The painting records the moment when Saul of Tarsus, on his way to Damascus to annihilate the Christian community there, is struck blind by a brilliant light and hears the voice of Christ saying, "Saul, Saul, why persecutest thou me?...And they that were with me saw indeed the light, and were afraid, but they heard not the voice..." (Acts 22:6-11). Elsewhere Paul claims to have seen Christ during a vision, and it is on this basis that he grounds his claim be recognised as an Apostle: "Have I not seen Jesus Christ our Lord?" (I Corinthians 9:1).

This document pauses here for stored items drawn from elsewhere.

Relaxed surfaces of In2O3 (Pbca)

Miller indices refer to the conventional cell with roughly a = 15.9 Å, b = 5.5 Å, c = 5.7 Å. A slab's termination, or an adsorbate's site, needn't be the most stable one. Unless it was free, the lattice is the bulk crystal's, which may come from another functional.

A (111) slab (48 In and 72 O atoms), relaxed in r2SCAN+rVV10:
120
Lattice="7.9081 0 0 3.8286 16.3834 0 0 0 26.1116" pbc="T T F"
O 6.102 2.545 7.155
O 4.884 5.266 7.501
In 6.816 4.342 7.615
O 3.288 13.199 7.667
In 3.168 4.244 7.805
O 7.831 6.167 7.841
O 1.243 3.614 8.117
In 9.211 14.048 8.239
O 9.77 15.987 8.269
O 3.087 0.919 8.431
In 4.93 14.085 8.415
O 8.839 12.005 8.489
In 5.124 1.556 8.663
In 7.267 7.979 8.749
O 9.157 8.902 8.681
In 3.155 8.109 8.808
O 7.025 14.135 8.794
In 1.229 1.685 9.03
O 2.791 6.031 9.025
O 4.057 10.011 8.966
O 5.27 7.6 9.35
In 2.961 11.738 9.272
O 4.735 15.867 9.386
O 4.11 3.4 9.521
In 7.08 11.93 9.56
In 8.78 5.482 9.716
O 6.787 4.592 9.824
In 4.911 5.546 9.765
O 7.204 1.73 9.885
O 5.02 12.555 9.911
O 6.966 9.858 9.992
O 10.123 13.875 10.224
In 6.85 15.929 10.154
In 10.681 15.952 10.258
O 8.062 7.262 10.649
O 4.861 0.312 10.74
In 5.032 9.378 10.82
In 9.002 9.32 10.859
O 2.124 1.44 11.036
O 3.027 8.371 10.959
O 10.098 11.13 11.228
O 1.297 4.144 11.283
In 7.156 3.205 11.41
In 3.253 3.19 11.45
O 7.36 12.389 11.588
O 4.114 5.3 11.692
In 5.282 13.11 12.004
In 9.307 13.103 11.992
O 6.056 15.087 11.997
O 5.259 2.712 12.26
O 5.108 10.892 12.343
O 11.07 16.234 12.322
O 5.413 8.007 12.471
In 3.36 7.085 12.56
In 7.306 7.104 12.611
In 1.279 0.614 12.791
In 5.239 0.656 12.826
O 6.967 5.01 12.8
O 8.176 9.186 12.83
O 3.393 13.181 12.915
O 8.846 14.819 13.197
O 8.143 2.431 13.281
O 9.351 6.606 13.311
In 3.172 10.961 13.285
In 7.131 11.002 13.321
In 1.104 4.513 13.5
O 2.997 3.61 13.64
In 5.05 4.532 13.551
O 3.302 0.725 13.769
O 9.077 11.766 13.79
O 3.152 8.905 13.852
O 6.183 12.914 14.114
In 6.957 14.89 14.107
In 10.839 14.897 14.119
O 4.296 6.317 14.42
O 4.879 15.611 14.524
In 5.157 8.427 14.662
In 9.162 8.412 14.702
O 7.114 7.472 14.829
O 6.22 0.486 14.884
O 6.286 10.177 15.076
O 5.384 3.246 15.153
In 3.378 2.239 15.292
In 7.316 2.296 15.253
O 3.549 11.305 15.372
O 8.256 4.355 15.463
In 9.466 12.048 15.853
O 10.024 14.125 15.888
In 5.389 12.071 15.958
O 1.444 1.759 16.12
O 9.115 9.887 16.227
O 7.219 15.445 16.2
In 3.499 6.07 16.347
O 9.531 7.024 16.288
In 7.538 6.134 16.395
O 4.301 8.216 16.591
In 5.159 16.07 16.551
O 7.504 12.133 16.726
O 3.14 4.016 16.762
In 9.278 16.262 16.84
O 4.353 1.606 17.146
O 5.619 5.586 17.087
In 7.181 9.932 17.081
In 5.255 3.507 17.304
O 5.213 13.865 17.317
O 7.161 2.715 17.43
In 1.143 3.638 17.362
In 3.287 10.061 17.448
O 11.308 15.995 17.623
O 5.323 10.698 17.681
In 7.309 13.915 17.697
O 10.377 12.013 17.843
In 10.936 13.952 17.873
O 7.167 8.003 17.995
O 8.488 5.45 18.271
In 5.243 7.373 18.307
O 8.95 14.801 18.445
In 9.502 7.275 18.497
O 3.526 6.351 18.611
O 2.309 9.072 18.957

A (410) slab (64 In and 96 O atoms), relaxed in r2SCAN+rVV10:
160
Lattice="5.68 0 0 0 27.1519 0 0 0 26.8954" pbc="T T F"
O 1.447 6.634 6.611
O 1.393 20.21 6.611
O 2.985 0.427 7.603
O 0.204 3.263 7.584
O 5.535 14.003 7.603
O 2.636 16.839 7.584
In 1.776 8.254 7.788
O 2.559 13.42 7.764
In 1.064 21.83 7.788
O 0.281 26.996 7.764
In 1.363 1.617 7.884
In 1.207 5.135 7.943
In 1.477 15.193 7.884
In 1.633 18.711 7.943
In 1.011 12.085 7.954
In 1.829 25.661 7.954
O 4.783 11.326 8.101
O 3.737 24.901 8.101
O 3.763 8.091 8.448
O 4.757 21.667 8.448
O 1.898 10.22 8.501
O 0.942 23.796 8.501
O 3.042 4.898 9.054
In 4.188 13.195 9.055
O 5.478 18.474 9.054
In 4.332 26.771 9.055
O 0.808 7.141 9.257
O 2.032 20.717 9.257
In 4.356 3.17 9.39
In 3.984 9.953 9.416
In 4.164 16.746 9.39
In 4.536 23.529 9.416
In 4.437 6.469 9.487
In 4.083 20.044 9.487
O 2.274 2.351 9.72
O 0.566 15.927 9.72
O 0.076 4.709 9.778
O 2.764 18.285 9.778
O 0.648 12.71 10.07
O 2.192 26.286 10.07
O 5.112 1.354 10.186
O 3.408 14.93 10.186
O 3.438 11.8 10.635
O 5.082 25.375 10.635
O 5.485 9.537 10.891
O 3.035 23.113 10.891
In 1.749 4.147 10.954
In 1.423 10.942 10.964
In 1.091 17.723 10.954
In 1.417 24.518 10.964
In 1.441 0.865 11.057
O 2.645 9.149 11.129
In 1.399 14.441 11.057
O 0.195 22.725 11.129
In 1.11 7.709 11.246
In 1.73 21.285 11.246
O 4.7 6.925 11.498
O 3.82 20.501 11.498
O 3.786 3.727 11.629
O 4.734 17.303 11.629
O 1.929 5.943 12.078
O 0.911 19.519 12.078
O 0.929 2.752 12.318
O 1.91 16.328 12.318
O 3.037 0.548 12.442
O 5.483 14.124 12.442
In 4.575 1.969 12.491
In 3.945 15.545 12.491
In 4.227 8.797 12.553
In 4.275 12.272 12.559
In 4.293 22.373 12.553
In 4.245 25.848 12.559
O 0.16 0.136 12.699
O 2.68 13.712 12.699
In 3.956 5.489 12.834
In 4.564 19.065 12.834
O 0.625 11.443 12.884
O 2.215 25.019 12.884
O 0.636 8.3 13.34
O 2.204 21.876 13.34
O 3.476 10.516 13.555
O 5.044 24.092 13.555
O 3.465 7.372 14.011
O 5.055 20.948 14.011
In 1.116 13.327 14.061
In 1.724 26.902 14.061
O 5.52 5.104 14.196
O 3 18.68 14.196
In 1.435 6.543 14.337
In 1.387 10.019 14.343
In 1.405 20.119 14.337
In 1.453 23.595 14.343
In 1.105 3.271 14.405
In 1.735 16.847 14.405
O 2.643 4.692 14.453
O 0.197 18.268 14.453
O 4.75 2.488 14.577
O 3.769 16.064 14.577
O 4.769 12.873 14.817
O 3.751 26.449 14.817
O 1.894 1.513 15.267
O 0.946 15.089 15.267
O 1.86 11.891 15.397
O 0.98 25.467 15.397
In 3.95 11.107 15.649
In 4.57 24.683 15.649
In 4.239 4.374 15.838
O 5.485 9.667 15.767
In 4.281 17.95 15.838
O 3.035 23.243 15.767
In 3.931 1.093 15.941
In 4.263 7.874 15.931
In 4.589 14.669 15.941
In 4.257 21.45 15.931
O 2.645 9.279 16.004
O 0.195 22.855 16.004
O 0.598 7.016 16.261
O 2.242 20.592 16.261
O 0.568 3.886 16.709
O 2.272 17.462 16.709
O 3.488 6.106 16.826
O 5.032 19.682 16.826
O 5.604 0.531 17.117
O 2.916 14.107 17.117
O 3.406 2.888 17.176
O 5.114 16.464 17.176
In 1.597 12.347 17.409
In 1.243 25.923 17.409
In 1.324 2.07 17.506
In 1.144 8.863 17.479
In 1.516 15.646 17.506
In 1.696 22.439 17.479
O 3.648 11.675 17.638
O 4.872 25.251 17.638
O 2.638 0.342 17.841
In 1.348 5.62 17.841
O 0.202 13.918 17.841
In 1.492 19.196 17.841
O 4.738 8.596 18.394
O 0.923 10.725 18.447
O 3.782 22.172 18.394
O 1.917 24.301 18.447
O 1.943 7.49 18.794
O 0.897 21.066 18.794
In 3.851 6.731 18.942
In 4.669 20.307 18.942
In 4.473 0.105 18.952
In 4.317 3.623 19.012
In 4.047 13.681 18.952
In 4.203 17.199 19.012
O 5.399 5.396 19.131
In 4.616 10.562 19.107
O 3.121 18.972 19.131
In 3.904 24.137 19.107
O 5.476 1.977 19.312
O 2.695 4.813 19.292
O 3.044 15.553 19.312
O 0.145 18.388 19.292
O 4.287 12.182 20.285
O 4.233 25.758 20.285

A (311) slab (64 In and 96 O atoms), relaxed in r2SCAN+rVV10:
160
Lattice="7.9081 0 0 3.5775 19.8335 0 0 0 28.0141" pbc="T T F"
O 7.368 8.154 7.195
O 0.997 5.129 7.444
O 4.972 6.569 7.598
O 3.902 19.15 7.822
In 5.321 8.605 8.024
O 3.4 3.891 8.107
In 9.042 8.823 8.127
O 7.112 2.561 8.223
In 7.265 6.268 8.233
In 3.033 6.009 8.266
O 3.199 8.729 8.469
In 1.235 3.428 8.555
In 5.307 3.444 8.712
O 6.838 18.359 8.72
O 5.898 10.437 8.766
O 5.986 13.649 8.834
O 10.5 16.715 8.899
In 7.497 0.693 9.112
In 4.68 17.804 9.081
O 9.125 7 9.194
In 8.796 17.757 9.264
In 3.421 0.512 9.374
O 3.056 11.68 9.433
O 1.649 1.563 9.459
O 9.093 19.809 9.622
O 6.421 4.919 9.687
O 6.284 7.799 9.809
O 8.799 10.026 9.771
In 5.077 12.116 9.829
In 3.105 15.077 10.043
In 6.904 14.913 10.058
O 5.062 16.074 10.187
O 4.381 2.375 10.315
In 9.131 12.127 10.323
O 9.049 14.237 10.309
O 3.537 5.846 10.366
In 3.021 9.719 10.457
O 1.304 4.219 10.579
In 6.837 9.714 10.578
O 4.033 19.104 10.728
O 7.924 16.718 10.893
In 5.44 6.406 11.095
O 7.158 11.892 11.086
O 7.27 1.833 11.167
In 1.507 6.445 11.17
O 4.843 10.234 11.328
O 4.071 13.635 11.331
In 3.3 3.923 11.433
O 3.274 0.114 11.463
In 7.3 3.954 11.505
In 1.327 1.042 11.745
In 5.359 1.024 11.737
O 2.28 8.286 11.91
O 7.492 6.12 12.012
O 10.758 16.132 11.966
O 2.141 11.166 12.057
O 5.241 4.452 12.197
O 6.801 14.567 12.187
In 8.857 15.359 12.416
In 7.184 18.111 12.412
In 4.888 15.393 12.457
In 11.174 18.17 12.461
O 7.248 9.207 12.6
O 9.235 18.958 12.665
O 2.455 2.514 12.82
O 2.427 5.457 12.913
O 5.04 7.525 12.886
O 5.281 17.397 12.976
In 3.261 12.628 13.088
In 7.155 12.618 13.07
In 9.2 9.714 13.339
In 5.235 9.742 13.372
O 9.204 13.53 13.361
O 0.528 0.125 13.521
O 7.597 3.512 13.583
O 5.341 1.853 13.701
In 7.055 7.27 13.74
O 5.239 11.871 13.67
In 3.138 7.277 13.759
O 8.121 16.723 13.854
O 4.117 14.427 14.16
In 1.606 4.047 14.274
In 5.524 4.04 14.255
O 3.32 9.464 14.313
O 7 19.279 14.344
O 8.972 7.805 14.431
O 8.134 11.192 14.493
In 3.426 1.575 14.642
In 7.37 1.603 14.675
O 10.943 17.621 14.653
In 5.084 18.533 14.944
In 8.978 18.522 14.926
O 6.958 13.753 15.038
O 3.621 3.792 15.128
O 6.235 5.86 15.101
O 6.206 8.803 15.194
O 3.004 12.192 15.349
O 1.414 2.11 15.414
In 5.055 13.039 15.602
In 8.973 12.98 15.553
In 3.382 15.791 15.599
In 7.35 15.757 15.557
O 3.42 6.865 15.817
O 5.437 16.583 15.827
O 6.52 0.151 15.957
O 1.169 5.197 16.002
O 9.389 15.019 16.048
O 6.381 3.031 16.104
In 3.302 10.293 16.278
In 7.334 10.275 16.269
In 1.362 7.363 16.509
In 5.361 7.394 16.582
O 5.387 11.203 16.551
O 3.818 1.082 16.686
O 8.168 17.515 16.683
In 7.155 4.872 16.844
O 9.3 9.484 16.847
In 3.221 4.911 16.919
O 5.081 19.258 16.928
O 4.315 14.432 17.121
O 8.206 12.047 17.286
In 1.825 1.603 17.436
O 7.357 7.098 17.435
In 5.64 1.597 17.557
O 5.124 5.47 17.648
O 4.28 8.942 17.699
O 3.19 16.914 17.705
In 11.016 19.024 17.691
O 7.177 15.076 17.827
In 9.133 16.074 17.971
In 5.335 16.237 17.956
O 7.771 1.29 18.243
O 2.377 3.518 18.205
In 7.161 19.035 18.185
O 2.24 6.398 18.327
O 3.146 11.341 18.392
O 7.013 9.754 18.555
In 5.241 10.805 18.64
O 9.182 19.471 18.582
In 3.443 13.393 18.75
O 7.445 4.316 18.82
In 9.072 10.624 18.902
In 7.559 13.346 18.933
O 9.647 14.436 19.116
O 2.763 0.88 19.248
O 6.252 17.501 19.18
In 3.355 7.873 19.302
O 5.401 12.791 19.294
O 5.463 2.588 19.545
In 7.426 7.889 19.46
In 5.628 5.308 19.748
In 1.397 5.049 19.781
O 9.458 8.756 19.792
In 7.527 2.494 19.887
O 5.262 7.426 19.908
In 3.341 2.712 19.99
O 8.337 12.001 20.192
O 3.689 4.748 20.416
O 7.665 6.188 20.57
O 1.293 3.162 20.819

A (010) slab (32 In and 48 O atoms), relaxed in r2SCAN+rVV10:
80
Lattice="5.68 0 0 0 15.8996 0 0 0 24.8578" pbc="T T F"
O 3.028 1.557 7.283
O 5.492 9.507 7.283
O 2.014 7.086 7.499
O 0.826 15.036 7.499
O 3.541 4.771 7.672
O 4.979 12.72 7.672
In 1.355 1.02 8.26
In 4.204 2.887 8.293
In 1.558 5.138 8.338
In 3.933 6.861 8.347
In 1.485 8.97 8.26
In 4.316 10.837 8.293
In 1.282 13.088 8.338
In 4.587 14.811 8.347
O 0.694 3.227 8.797
O 2.146 11.177 8.797
O 4.988 0.879 9.14
O 3.532 8.829 9.14
O 5.57 6.053 9.374
O 2.95 14.003 9.374
O 2.712 6.01 10.031
O 0.128 13.959 10.031
O 2.013 0.883 10.281
O 3.53 3.23 10.32
O 0.827 8.833 10.281
O 4.99 11.18 10.32
In 1.461 2.896 10.998
In 1.379 10.846 10.998
In 4.056 1.152 11.054
In 4.302 5.07 11.067
In 1.136 6.883 11.068
In 4.464 9.102 11.054
In 4.218 13.02 11.067
In 1.704 14.833 11.068
O 0.688 4.747 11.763
O 4.767 7.134 11.847
O 2.152 12.697 11.763
O 3.753 15.084 11.847
O 5.593 2.016 12.168
O 2.927 9.966 12.168
O 2.753 2.016 12.689
O 0.087 9.966 12.689
O 1.927 7.134 13.011
O 0.913 15.084 13.011
O 3.528 4.747 13.095
O 4.992 12.697 13.095
In 1.216 1.152 13.803
In 1.462 5.07 13.791
In 3.976 6.883 13.79
In 1.624 9.102 13.803
In 1.378 13.02 13.791
In 4.544 14.833 13.79
In 4.301 2.896 13.86
In 4.219 10.846 13.86
O 0.69 3.23 14.538
O 2.15 11.18 14.538
O 4.853 0.883 14.576
O 3.667 8.833 14.576
O 5.552 6.01 14.826
O 2.968 13.959 14.826
O 2.73 6.053 15.484
O 0.11 14.003 15.484
O 2.148 0.879 15.718
O 0.692 8.829 15.718
O 3.534 3.227 16.06
O 4.986 11.177 16.06
In 4.398 5.138 16.52
In 1.093 6.861 16.511
In 4.122 13.088 16.52
In 1.747 14.811 16.511
In 4.195 1.02 16.598
In 1.364 2.887 16.565
In 4.325 8.97 16.598
In 1.476 10.837 16.565
O 0.701 4.771 17.186
O 2.139 12.72 17.186
O 4.854 7.086 17.359
O 3.666 15.036 17.359
O 0.188 1.557 17.574
O 2.652 9.507 17.574

A (001) slab (32 In and 48 O atoms), relaxed in r2SCAN+rVV10:
80
Lattice="5.5024 0 0 0 15.8996 0 0 0 25.4356" pbc="T T F"
O 3.505 2.913 7.462
O 0.754 5.037 7.462
O 2.09 11.051 7.804
O 4.841 12.798 7.804
O 0.726 0.824 7.892
O 3.478 7.125 7.892
In 5.338 3.123 8.378
In 2.587 4.826 8.378
In 2.705 8.943 8.364
In 5.456 14.906 8.364
In 2.633 1.347 8.634
In 5.385 6.603 8.634
In 0.147 10.995 8.566
In 2.898 12.855 8.566
O 0.681 8.729 8.756
O 3.433 15.121 8.756
O 1.653 3.16 9.46
O 4.404 4.79 9.46
O 3.983 10.026 9.615
O 1.232 13.823 9.615
O 4.28 1.964 10.031
O 1.529 5.986 10.031
O 0.85 11.142 10.582
O 3.602 12.708 10.582
O 1.903 0.799 10.805
O 4.654 7.151 10.805
In 0.045 9.016 10.962
In 2.797 14.833 10.962
In 2.727 2.879 11.308
In 5.478 5.071 11.308
In 2.853 10.84 11.339
In 0.102 13.009 11.339
In 5.48 1.168 11.555
In 2.728 6.782 11.555
O 2.01 8.785 11.695
O 4.762 15.065 11.695
O 0.721 3.216 12.124
O 3.472 4.733 12.124
O 4.426 9.896 12.523
O 1.674 13.954 12.523
O 3.828 1.946 12.913
O 1.077 6.004 12.913
O 2.03 11.166 13.311
O 4.782 12.683 13.311
O 0.741 0.835 13.741
O 3.492 7.115 13.741
In 2.774 9.118 13.881
In 0.023 14.732 13.881
In 5.401 2.891 14.096
In 2.649 5.059 14.096
In 0.024 10.829 14.127
In 2.775 13.021 14.127
In 2.706 1.066 14.473
In 5.457 6.883 14.473
O 0.849 8.749 14.63
O 3.6 15.101 14.63
O 1.901 3.192 14.854
O 4.652 4.758 14.854
O 3.974 9.914 15.404
O 1.223 13.935 15.404
O 4.271 2.077 15.821
O 1.52 5.873 15.821
O 1.099 11.11 15.976
O 3.85 12.74 15.976
O 2.07 0.779 16.679
O 4.821 7.171 16.679
In 0.118 9.297 16.802
In 2.869 14.552 16.802
In 2.604 3.045 16.87
In 5.356 4.905 16.87
In 0.046 0.993 17.071
In 2.797 6.956 17.071
In 2.916 11.073 17.057
In 0.164 12.776 17.057
O 2.025 8.774 17.544
O 4.776 15.075 17.544
O 0.661 3.101 17.632
O 3.412 4.848 17.632
O 4.748 10.863 17.973
O 1.997 12.987 17.973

Caravaggio biographer Helen Langdon describes style of Conversion as "an odd blend of Raphael and clumsy rustic realism," but notes how the composition, with its jagged shapes and irrational light which licks out details for their dramatic impact, creates "a sense of crisis and dislocation [in which] Christ disrupts the mundane world."
Several modern commentators (including John Gash and Peter Robb) have questioned whether the rejection of the first versions of Caravaggio's two paintings was quite so straightforward as the record makes it seem, and speculate that Cardinal Sannessio may have seized the opportunity of Cerasi's unexpected death on 3 May 1601 to, in effect, seize the paintings. Certainly there is no obvious reason for the rejection, and the two second versions which replaced them were, if the surviving first version of the Conversion is a guide, (the first Crucifixion of Peter has disappeared), far more unconventional than the first.